The album breaks a couple of times for a fully instrumental quartet orchestration, accented by the timbres of a harpsichord. The moments are once again impressive, but too dramatic and raucous to induce more than a few listens. Still, even with all of the seemingly negative aspects of this skillfully produced record, its ambitious beauty is undeniable. It is definitely more suitable as a one-off listen, but this is not necessarily a bad thing. Not every album needs to be overplayed to death, generating such familiarity that it inevitably loses the emotion-filled spark of interest it may have once had.
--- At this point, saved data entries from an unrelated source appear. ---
Calculated properties

Task: estimate the PET-OMat-S (machine-learned potential) result for VRu₄Ge₃ [I4/mmm].
Answer: lowest optical phonon at the zone centre (negative if imaginary) 105.8 cm⁻¹

Task: estimate the PET-OMAD-S (machine-learned potential) result for Y5PdCu4 [P4/mmm].
Answer: lowest optical phonon at the zone centre (negative if imaginary) 43.64 cm⁻¹

Q: What does PET-OMat-S (machine-learned potential) give for InGaWO6 [P-421m]?
A: The lowest optical phonon at the zone centre (negative if imaginary) is 68.71 cm⁻¹.

Task: estimate the DFT-PBEsol result for Mg₃Rh₂NiIn₃ [P6̄2m].
Answer: lowest optical phonon at the zone centre (negative if imaginary) 82.48 cm⁻¹

Q: What does PET-OMat-S+D3(BJ) (machine-learned potential) give for Hg₂ZnSeTe₂ [Cm]?
A: The lowest optical phonon at the zone centre (negative if imaginary) is 19.88 cm⁻¹.

Q: What does SevenNet-0+D3(BJ) (machine-learned potential) give for Gd₃CuO₆ [P1̄]?
A: The lowest optical phonon at the zone centre (negative if imaginary) is 71.11 cm⁻¹.

Q: What does DFT-PBEsol give for Ti4Nb4Zn [I4/mmm]?
A: The lowest optical phonon at the zone centre (negative if imaginary) is 98.66 cm⁻¹.

Task: estimate the DFT-PBEsol result for Zr₄CrZn₃ [P4/mmm].
Answer: lowest optical phonon at the zone centre (negative if imaginary) 59.51 cm⁻¹

Q: What does PET-OMat-S (machine-learned potential) give for NbVCo₂ [P4/mmm]?
A: The lowest optical phonon at the zone centre (negative if imaginary) is 129.8 cm⁻¹.

Task: estimate the SevenNet-l3i5 (machine-learned potential) result for Co₃Ni [I4/mmm].
Answer: lowest optical phonon at the zone centre (negative if imaginary) 156.0 cm⁻¹

Q: What does DFT-PBEsol give for V₄GaGeC₂ [P6̄m2]?
A: The lowest optical phonon at the zone centre (negative if imaginary) is 105.0 cm⁻¹.

Task: estimate the DFT-PBEsol result for Cd₂ZnS₂Te [P3m1].
Answer: lowest optical phonon at the zone centre (negative if imaginary) 30.34 cm⁻¹

Task: estimate the PET-OMAD-S (machine-learned potential) result for Cs₂PdTe₂ [Immm].
Answer: lowest optical phonon at the zone centre (negative if imaginary) 42.33 cm⁻¹

Task: estimate the PET-OMat-S (machine-learned potential) result for CrPd₃Cu₃ [P6₃/m] (remark: not the ground state).
Answer: lowest optical phonon at the zone centre (negative if imaginary) 75.87 cm⁻¹

Task: estimate the DFT-PBEsol result for ScNb₂B₆ [P6/mmm].
Answer: lowest optical phonon at the zone centre (negative if imaginary) 239.6 cm⁻¹

Task: estimate the DFT-PBEsol result for Ba₂GaAsP [Pmmn].
Answer: lowest optical phonon at the zone centre (negative if imaginary) 46.57 cm⁻¹

Task: estimate the EAM (force field) result for CoPt₄Ni₄ [I4/mmm].
Answer: lowest optical phonon at the zone centre (negative if imaginary) 81.35 cm⁻¹

Task: estimate the DFT-PBEsol result for Pd4AuSn [C2/m].
Answer: lowest optical phonon at the zone centre (negative if imaginary) 97.96 cm⁻¹

Q: What does PET-OMAD-S (machine-learned potential) give for MgRh₄Ge₆ [I4̄2m]?
A: The lowest optical phonon at the zone centre (negative if imaginary) is 84.09 cm⁻¹.

Task: estimate the DFT-PBEsol result for CaFeIrP2 [I-4m2].
Answer: lowest optical phonon at the zone centre (negative if imaginary) 144.9 cm⁻¹

Q: What does DFT-PBEsol give for Ti4RuPd [P4/mmm]?
A: The lowest optical phonon at the zone centre (negative if imaginary) is 106.0 cm⁻¹.

Task: estimate the rVV10 result for V₂Te₃ [C2/m].
Answer: lowest optical phonon at the zone centre (negative if imaginary) 45.93 cm⁻¹

Task: estimate the AM05 result for Ba₄CaZn [P4/mmm].
Answer: lowest optical phonon at the zone centre (negative if imaginary) 31.90 cm⁻¹

Task: estimate the DFT-PBEsol result for Ru₄Rh₃Ni [P6̄m2].
Answer: lowest optical phonon at the zone centre (negative if imaginary) 56.94 cm⁻¹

{"compound": "Heusler TiFe₂Sn", "space_group": "No. 225", "system": "+5.4% shear strain between [001] and [110]", "method": "MACE-MPA-0 (machine-learned potential)", "remark": "without LO-TO splitting", "highest-frequency Γ mode without LO–TO splitting [1/cm]": 257}
{"compound": "Na₂LiSbSe₄", "space_group": "No. 82", "method": "PET-OMat-S (machine-learned potential)", "ΔEf [eV atom⁻¹]": -0.74}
Calculated properties

Zr₅Al₃N [P6₃/mcm, hexagonal], C-on-N substitution (C_N), 1 in every 4 substituted | GAM (remark: doubtful: it includes the strain energy of another functional's geometry) | substitutional energy: 1.85 eV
First-principles data

triclinic Sn3Zn3TaZr2Mg3 (P-1, triclinic) by HSE06 -> V/N 19.1 Å³ per atom
rhombohedral NiRuTa2Si2 (R3m, rhombohedral), (11-20) surface, 10.2 Å slab by PBEsol -> calculated band gap Eg 0.00 eV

CuPt-ordered GaAlAs2 (R3m) by HSE06@PBE → calculated lowest direct bandgap 1.573 eV
KLiTaNbO6 (R3) by DFT (PBEsol) (remark: doubtful: the cell and its end members may not have kept one structure) → mixing energy relative to KLiTa2O6 and KLiNb2O6 in the R3 structure 3.326 meV atom⁻¹
Ga4AlAs5 (Imm2, No. 44), neutral arsenic monovacancy (V(As)) (next to 1 Al and 3 Ga), 30-atom supercell, referenced to the pure elements by DFT-LDA (remark: doubtful: it includes the strain energy of another functional's geometry) → defect formation energy 3.66 eV
Bi2Sb2SeTe5, 2D form by DFT (r2SCAN) (remark: doubtful) → electron affinity (EA) 4.39 eV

Compound & System & measured & Method & Average volume per atom [Å³ per atom] \\
\hline
cubic Ag3PO4 & +1.5% (001) biaxial strain & unstrained Ag3PO4 (P-43n): volume = 13.68 Å³/atom (diffraction) & r2SCAN meta-GGA & 14 \\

DFT results

| formula | symmetry | case | measured | method | remark | result |
|---|---|---|---|---|---|---|
| ZrS2Br2 | P-1 | - | - | r²SCAN+D3(BJ)-ATM | - | calculated lowest direct band-gap energy E_dir 1.712 eV |
| V3Mo | Cmcm | - | - | PBEsol | - | Debye temperature derived from elastic moduli 349.7 K |
| Bi2CuO4 (copper bismuth oxide) | I4/mmm | - | Bi2CuO4 (P4/ncc): volume = 14.96 Å³/atom (75 K, diffraction) | PBEsol | - | cell volume per atom 13.5 A^3/atom |
| (010)-oriented MnAlB surface | C2/m | 8.7 Å thick film | - | r2SCAN | - | density of electronic states g(E) within roughly 0.2 eV on either side of the Fermi level 0.307 states/eV per atom; spin polarisation near the Fermi level -32.82 %; maximum local spin moment 2.863 μB |
| BSe (boron monoselenide) | - | gallium substitutional on boron (Ga_B) in a sheet, 1/32 substitution | - | r²SCAN+D3(BJ)-ATM | doubtful: it includes the strain energy of another functional's geometry | energy of substitution 0.25 eV |
| ZnSnSb2 (zinc tin antimonide) | I-42d | - | band gap = 0.4 eV | PBEsol+D3 | - | calculated energy gap 0.00 eV |
| GaSF | Pnnm | - | - | evGW0@r²SCAN | - | calculated largest gap near EF 5.554 eV; calculated HOMO-LUMO gap 5.554 eV |
| (100)-oriented AgCu3 surface | P4/nmm | 6.8 Å thick film | - | r2SCAN | - | surface energy 1.48 J/m^2 |
| TiIr2Ga | P4/mmm | tin substitutional on gallium (Sn_Ga), 1/8 substitution | - | HSE03 | - | density of electronic states g(E) within roughly 0.4 eV on either side of the Fermi level 0.358 states/eV per atom |
| ZnTe (zinc telluride) | P6422 | (11-20)-oriented surface, 11.4 Å thick film | ZnTe (phase not stated): ionisation energy = 5.76 eV (photothreshold) | PBEsol | - | IP 4.74 eV |
| Li4Sr3Ge2N6 | C2/m | - | a = 6.14, b = 10.021, c = 6.313 Å (single crystal, on the paper's own axes) | r2SCAN | - | unit cell dimension a 6.142 Å; b 9.993 Å; cell parameter along the c axis 6.307 Å |
| B2 iron monosilicide | - | zinc substitutional on silicon (Zn_Si), 1/16 substitution | - | r2SCAN | - | density of electronic states g(E) within roughly 0.4 eV on either side of the Fermi level 0.169 states/eV per atom |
Calculated properties

optB88-vdW gives Cd3Be2Se4Te (No. 160) (remark: doubtful: the gap is so narrow that the bands may be crossed or inverted) a calculated smallest direct gap of 0.070 eV.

{"compound": "β-Y2Si2O7", "system": "+0.8% uniaxial strain along [001]", "method": "DFT (PBE)", "calculated smallest direct gap [eV]": 4.884}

In the lab, Lu2O3 (Ia-3) shows a band gap of 5.5 eV. In the lab, Lu2O3 (cubic, Ia-3) shows a density of 9.42 g/cm³ (293 K). We ran HSE on A-type Lu2O3 and found that its calculated direct gap Eg^dir is 5.47 eV and its mass density is 10.33 g/cm3.

Experiment gives BiNiO3 (P-1) an ordered moment of 1.76 μB (for Ni, 5 K, neutron powder diffraction). We ran r2SCAN+U+rVV10 on the bismuth nickel oxide BiNiO3 (space group R3c, No. 161) and found that its highest magnetic moment on any atom is 1.42 Bohr magnetons, its magnetisation μ0M is 0.20 T, its unsigned degree of spin polarisation at EF is 99 % and its lowest energy among non-FM spin configurations, referenced to FM is 33 meV per magnetic atom.

We ran PBE force theorem, mean field on Fe7Al (space group Im-3m) (transition: Curie) and found that its Curie temperature TC in the mean-field approximation (force theorem) is 1830 K.

When perovskite LaInO3 is calculated with r²SCAN, the formation energy is -2.80 eV/atom.

When Ba2EuNiTa2O9 (space group P-3m1, No. 164) is calculated with r2SCAN+U (remark: the magnetic order is undecided), the magnetic moment is 0.00 μB per atom.

When Mn6SiBC2 (space group Amm2, No. 38) is calculated with r²SCAN, the highest magnetic moment on any atom is 2.57 Bohr magnetons, the magnetisation μ0M is 1.65 T, the unsigned degree of spin polarisation at EF is 21 % and the lowest energy among non-FM spin configurations, referenced to FM is 84 meV per magnetic atom.

As measured, Li3RuO4 (P2/c) has a Néel temperature of 40 K (by neutron diffraction, on a powder). When the lithium ruthenium oxide Li3RuO4 (space group I-43m, No. 217) (transition: Néel) is calculated with r2SCAN fit to orders, Monte Carlo, the T_N (fit to magnetic configurations) is 12 K.

When the cesium cobalt oxide CsCoO2 (space group Fdd2, No. 43) is calculated with r2SCAN+U, the mass density is 5.18 g/cm3.

Measurements on CaB2O4 (Pbcn) find a formation enthalpy of -2030.9 kJ/mol, or -3.007 eV/atom (single crystal, 298 K). We ran r²SCAN on CaB2O4 (space group P21/c) and found that its formation energy is -2.92 eV/atom.

We ran r²SCAN on the scandium niobium germanide ScNbGe (space group P-62m, No. 189) and found that its formation energy is -0.56 eV/atom.

We ran r²SCAN on the potassium niobium sulfide KNbS2 (space group P-6m2, No. 187) and found that its magnetic moment is 0.00 μB per atom.

We ran r2SCAN+rVV10 on Rb2GeBr6 (space group P6_3mc, No. 186) and found that its formation energy is -1.24 eV/atom.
Computed values

Within r2SCAN+rVV10, a free-standing (110) film of 6 cation layers cut from tetragonal (P42/nmc) Hf0.5Zr0.5O2 (indexed on a 3.6 × 3.6 × 5.2 Å cell, Hf and Zr in alternate planes, at -3% biaxial strain, bare) (remark: this method missed its lab check; it may have no barrier to the lower form; only metastable) is found to have a surface relaxation of the metal-layer spacing d_1,2 compared with the bulk crystal (first layer outermost, mean of both surfaces) of 3.1 %, a surface relaxation of the metal-layer spacing d_2,3 compared with the bulk crystal (first layer outermost, mean of both surfaces) of 1.1 % and a surface relaxation of the metal-layer spacing d_3,4 compared with the bulk crystal (first layer outermost, mean of both surfaces) of 0.5 %.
Calculated properties

We ran DFT-r2SCAN on ScAuAg [I4mm] (uniaxial strain ∥ [110]: +1%) and found that its calculated electronic band gap is 0.00 eV. When magnesium fluorotitanate (MgTiF₆) [Fm3̄m] is calculated with DFT-HSE06, the calculated electronic band gap is 6.84 eV.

triclinic Pt2WMoNbSi6 in P1, P1 order with 100% unlike pairs | optB88-vdW (remark: doubtful: it includes the strain energy of another functional's geometry) | enthalpy of formation -0.14 eV/atom
trigonal SnTe2 in P-3m1 | DFT-LDA (remark: without LO-TO splitting) | highest-frequency Γ mode without LO–TO splitting 147 1/cm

Calculated properties

## zirconium manganese silicide Zr₂MnSi₂ (No. 12)
HSE03 results
density of states within about 0.2 eV of the Fermi level: 0.507 states/eV per atom

## Ru-Pt compound Ru₅Pt₄ (No. 139)
hybrid DFT (HSE06) results
volume: 14.0 Å³/atom

## HfSi₃C₄ (No. 38), Pm order
GFN1-xTB (tight binding) results
energy relative to the Amm2 order: 0.009 meV/atom

## hafnium tantalum selenide HfTaSe₄ (No. 164), +0.5% biaxial strain in the (0001) plane
rev-vdW-DF2 results
density of states within about 0.2 eV of the Fermi level: 0.421 states/eV per atom
energy relative to the unstrained cell: 0.441 meV/atom
mean in-plane stress, positive in tension: 0.705 GPa

## Ba3Ag3Cd2GaGe6 (F222)
SCAN+rVV10 results
calculated band gap: 0.00 eV

## vanadium molybdenum sulfide VMoS₄ (No. 12)
HSE06+D3(BJ) results
calculated band gap: 0.00 eV

## Y₄SiGeTe₂ (No. 65)
DFT (r2SCAN) results
density of states within about 0.2 eV of the Fermi level: 0.213 states/eV per atom

## AsCu3 (Pm-3m)
DFT (PBEsol) results
calculated band gap: 0.00 eV

## PTeF3 (Pmn21), at 8 GPa
DFT (LDA) results
calculated band gap: 1.74 eV

## SnTiSSe₃ (No. 6)
r²SCAN+rVV10 results
formation energy: -0.87 eV/atom

## manganese platinum antimonide MnPt₅Sb (No. 123)
MACE-MPA-0 (machine-learned potential) results
shear modulus (Hill average): 61.76 GPa
Young's modulus (Hill average): 167.1 GPa
elastic constant C11: 245.3 GPa
elastic constant C12: 162.2 GPa
elastic constant C13: 156.6 GPa
elastic constant C33: 256.8 GPa

## Ti-Ta-Al compound TiTa₂Al₂ (No. 127)
PBEsol+DMFT results
calculated band gap: 0.00 eV

## lanthanum nickel zinc antimonide La₂Ni₃ZnSb₄ (No. 115)
SOGGA results
formation energy: -0.69 eV/atom

## platinum cobalt germanide PtCo₂Ge₄ (No. 166)
r²SCAN+rVV10 results
formation energy: -0.17 eV/atom

## CrP₂Se₆ (No. 146), +3% biaxial strain in the (0001) plane
GAM results
density of states within about 0.2 eV of the Fermi level: 0.548 states/eV per atom
spin polarisation near the Fermi level: 88.92 %
largest spin moment on one atom: 3.084 μB

## Eu₃Sn₂Se₂Te₃ (No. 12)
DFT (PBEsol) results
elastic Debye temperature: 208.2 K

## Hf2SnS2Se4 (P3m1)
rev-vdW-DF2 results
volume: 24.3 Å³/atom

## tungsten aluminum oxide WAlO₄ (No. 65), +1.5% uniaxial strain along [010]
DFT (r2SCAN) results
longest distance from Al to its first shell of neighbours: 1.930 Å
mean transverse strain: -0.296 %

## Mn-Pd-Bi compound MnPd₅Bi (No. 123), spins up-up-down
DFT (PBEsol) results
largest spin moment on one atom: 3.915 μB
density of states within about 0.4 eV of the Fermi level: 0.541 states/eV per atom
spin polarisation near the Fermi level: 7.00 %

## Ta₂MoS₄Se₂ (No. 187), +1.5% biaxial strain in the (0001) plane
hybrid DFT (HSE06) results
calculated band gap: 0.00 eV

## Ti-Rh-Zn-Cu compound Ti₂Rh₂ZnCu (No. 12)
MS2 results
density of states within about 0.2 eV of the Fermi level: 0.650 states/eV per atom

## C5H6N2O5 (P-1), +2.4% biaxial strain in the (001) plane
r²SCAN+rVV10 results
remark: doubtful
mean electron effective mass: 5.87 m_e

## barium lanthanum tantalum oxide Ba₂LaTaO₆ (No. 12), -1% uniaxial strain along [100]
DFT (PBEsol) results
calculated band gap: 3.55 eV

## C₂₀H₁₆Br₂ (No. 2), +1.6% biaxial strain in the (001) plane
rVV10 results
remark: doubtful
mean electron effective mass: 1.69 m_e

Somewhere along the lines it was unofficially agreed upon that the true test of a musical work’s greatness is its invitation to listen to it over and over and over again. Although this is undeniably one aspect of a good record, it is not an exclusive feature.
The biggest irony on the record (of many) is the album’s misguided thematic interpretation of being all alone in an empty house. Picker is definitely not alone on this record. He is accompanied by a plethora of quite talented musicians who accent his strained vocals, adding character and orchestrated depth to his simple-ish song structures. Even reading press releases for the band, the impression is simply that All Alone in an Empty House is a musical family affair. Picker is accompanied by 14 other musicians and together they fill up the space of emptiness, sounding more like a band of spirits haunting the house they claim is empty. The result is eloquent and effectual. Picker stands out as the sole living being surrounded by ghostly instrumentation masking his occasional arrogance. On “Love on My Side” he sings, “I got love songs / I got songs that make you cry / I got all the things a man could need / I’ve got to see life with two eyes / I’ve got all this love on my side”. There is no crying here, but the empathy is unavoidable, intermittently veering towards pity. It is this that leaves me baffled. Picker is definitely singing from some real place, but it is debatable whether what we hear is a glimpse of intended private emotion, or an affected state with the indirect intention to manipulate the listener into feeling sorry for him. It’s unclear which it is meant to be, which is why All Alone in an Empty House continues to teeter between heartfelt brilliance and overwrought affected insincerity. Its complexity and contradictory nature is why it is not necessary to decide…just yet.